Here’s one of many reasons why: “Mexican restaurant chain Qdoba has been fined $409,400 by the Massachusetts attorney general (AG) for child labor violations at 22 Bay State locations; the penalties are the largest child labor citations in the history of the AG's office,” a press release from the office noted. Violations included minors working more than 11 hours in a single shift, minors working more than 48 hours per week, minors working later than 10:30 p.m. on a school night and failure to obtain work permits for minor employees.” From: https://www.hrdive.com/news/22-qdobas-hit-with-largest-child-labor-penalties-in-massachusetts-ag-histor
The child labor laws in the United States were implemented in 1938 when the Fair Labor Standards Act was approved. According to that act: Children under eighteen cannot do certain dangerous jobs, and children under sixteen cannot work in manufacturing or mining, or during school hours. The laws since have become even more specific and protective of the safety and well-being of children. If it is your child working in your business, and the work is non-hazardous (not prohibited) and the child works under the parent or custodian’s direct supervision, some of the laws will not apply.

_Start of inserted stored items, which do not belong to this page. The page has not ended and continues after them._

Lattice="2.8658 -8.5974 -5.4013 2.8658 8.5974 -5.4013 8.5974 -2.8658 5.4013" pbc="T T T"
Cd 5.762 -2.801 -8.231
Cd 6.322 1.866 -8.113
Be 8.501 0.136 -7.759
Se 4.337 -4.54 -6.824
Se 4.248 0.975 -6.677
Se 7.139 -1.195 -6.621
Be 6.012 -5.597 -5.732
Cd 8.701 -2.918 -5.352
Cd 2.898 2.841 -5.416
Be 5.632 -0.106 -5.286
Cd 2.885 -2.906 -5.218
Cd 14.197 -2.662 -5.195
Cd 5.18 -7.45 -4.609
Se 6.929 1.404 -4.162
Se 12.439 -4.368 -4.074
Se 6.834 -4.249 -4.095
Se 4.683 4.312 -4.145
Se 10.428 -1.465 -4.011
Se 4.5 -1.339 -3.841
Be 5.949 2.946 -2.912
Be 11.495 2.721 -2.767
Cd 8.521 -5.749 -2.722
Be 5.652 -2.865 -2.711
Cd 8.578 -0.076 -2.715
Be 11.429 -2.971 -2.649
Cd 2.504 0.315 -2.11
Se 4.59 1.939 -1.604
Se 9.984 -9.599 -1.473
Se 4.212 -4.069 -1.498
Se 7.282 4.071 -1.491
Se 1.269 -1.877 -1.351
Se 9.993 1.695 -1.384
Se 9.998 -4.045 -1.302
Se 7.128 -1.801 -1.323
Se 7.236 -7.506 -1.214
Be 2.819 -2.903 -0.174
Cd 5.746 -5.638 -0.1
Cd 5.639 0.037 -0.066
Be 8.565 2.858 -0.087
Be 8.593 -2.897 0.013
Be 8.713 -8.582 0.068
Se 7.51 -4.326 1.346
Se 9.668 -1.397 1.346
Se 3.779 -1.344 1.278
Se 7.429 1.464 1.27
Se 9.83 -7.333 1.487
Cd 5.753 -2.711 2.546
Be 8.585 0.087 2.637

Cd in place of one Se atom (Be12Cd13Se23, charge -4), loosely relaxed in r2SCAN:
48
Lattice="2.8658 -8.5974 -5.4013 2.8658 8.5974 -5.4013 8.5974 -2.8658 5.4013" pbc="T T T"
Cd 5.934 -0.166 -10.266
Cd 5.831 -2.762 -8.314
Be 8.711 -0.245 -8.148
Se 4.259 -4.386 -6.959
Se 4.331 1.024 -6.784
Se 7.23 -1.196 -6.712
Be 5.803 -5.518 -5.789
Cd 8.726 -2.906 -5.376
Be 5.724 -0.102 -5.397
Cd 2.889 2.696 -5.364
Cd 2.943 -2.787 -5.24
Cd 5.069 -7.153 -4.22
Se 6.948 1.408 -4.17
Se 4.678 4.259 -4.232
Se 12.37 -4.377 -4.1
Se 6.863 -4.217 -4.125
Se 10.4 -1.422 -3.985
Se 4.617 -1.307 -3.924
Cd 3.087 -5.913 -3.059
Be 5.893 2.931 -2.923
Cd 8.513 -5.704 -2.661
Be 11.438 -2.919 -2.664
Be 5.777 -2.776 -2.727
Be 11.503 2.744 -2.711
Cd 8.505 -0.089 -2.613
Se 4.419 1.983 -1.711
Se 4.37 -4.012 -1.462
Se 1.5 -1.95 -1.496
Cd 1.957 0.744 -1.547
Se 7.26 3.965 -1.454
Se 10.105 -9.673 -1.303
Se 7.228 -7.627 -1.306
Se 9.999 -3.969 -1.301
Se 10.026 1.668 -1.327
Se 7.054 -1.715 -1.219
Cd 5.79 -5.746 -0.153
Be 2.927 -2.959 -0.174
Be 8.501 2.769 -0.063
Be 8.667 -8.629 0.018
Be 8.536 -2.838 -0.013
Cd 4.771 0.618 0.551
Se 9.714 -7.213 1.334
Se 7.562 -4.398 1.311
Se 7.298 1.411 1.252
Se 4.031 -1.803 1.408
Se 9.605 -1.406 1.386
Be 8.469 0.096 2.62
Cd 5.982 -2.882 2.738

Cd in place of one Se atom (Be12Cd13Se23, charge +3, atomic moments summing to 0.5 μB), relaxed in r2SCAN:
48
Lattice="2.8658 -8.5974 -5.4013 2.8658 8.5974 -5.4013 8.5974 -2.8658 5.4013" pbc="T T T"
Cd 5.749 -2.885 -8.17
Cd 5.449 3.092 -7.818
Be 8.877 -0.403 -7.66
Se 4.276 -4.625 -6.769
Se 4.327 1.045 -6.766
Se 7.144 -1.167 -6.711
Be 6 -5.327 -5.743
Be 5.752 0.007 -5.375
Cd 8.56 2.864 -5.351
Be 5.718 5.71 -5.381
Cd 8.617 -2.907 -5.295
Be 11.452 0.025 -5.345
Cd 5.237 -7.909 -4.983
Se 4.666 -1.452 -4.083
Se 4.641 4.269 -4.081
Se 6.79 -4.372 -4.001
Se 12.487 -4.366 -3.994
Se 10.391 -1.427 -4.038
Se 6.836 1.406 -4.025
Cd 2.871 -0.014 -2.889
Be 5.818 2.913 -2.779
Cd 8.654 -5.755 -2.702
Be 5.713 -2.854 -2.72
Be 11.431 -2.867 -2.693
Cd 8.636 0.005 -2.682
Cd 8.664 5.695 -2.631
Se 10.012 -9.613 -1.351
Se 10.015 -3.957 -1.357
Se 7.18 -1.8 -1.402
Se 4.31 1.727 -1.361
Se 7.167 -7.475 -1.309
Se 4.313 -3.936 -1.326
Se 1.465 -1.694 -1.321
Se 10.055 1.789 -1.346
Se 7.15 3.972 -1.344
Cd 11.11 5.606 -0.133
Cd 11.471 -5.686 -0.019
Be 8.581 -2.878 -0.033
Cd 5.898 -0.03 -0.018
Cd 11.44 -0.039 -0.025
Be 8.59 2.834 -0.027
Se 9.681 -7.084 1.331
Se 7.482 -4.283 1.334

How do you know how the law may apply to your business? The best guide I have found for the State of Texas is: https://twc.texas.gov/jobseekers/texas-child-labor-law. There are jobs that require parent consent forms, those are listed, and the form is on the website as well.
Look at the job you’re thinking about hiring the neighbor kid for. Is it operating machinery, driving, soliciting, working during school hours or at night? All of these are prohibited for 15 and 16 year old. The rules are a little looser for 17 and 18 year old, but common sense still applies.
One important point is these jobs are not one-off, spur of the moment, never to be done again jobs. If you want to hire that kid to haul all the wood you’ve just cut from your truck to the shed - and he/she is not going to have to use an ax - go ahead! The prohibitions are in place when the child is an employee with regular days and hours.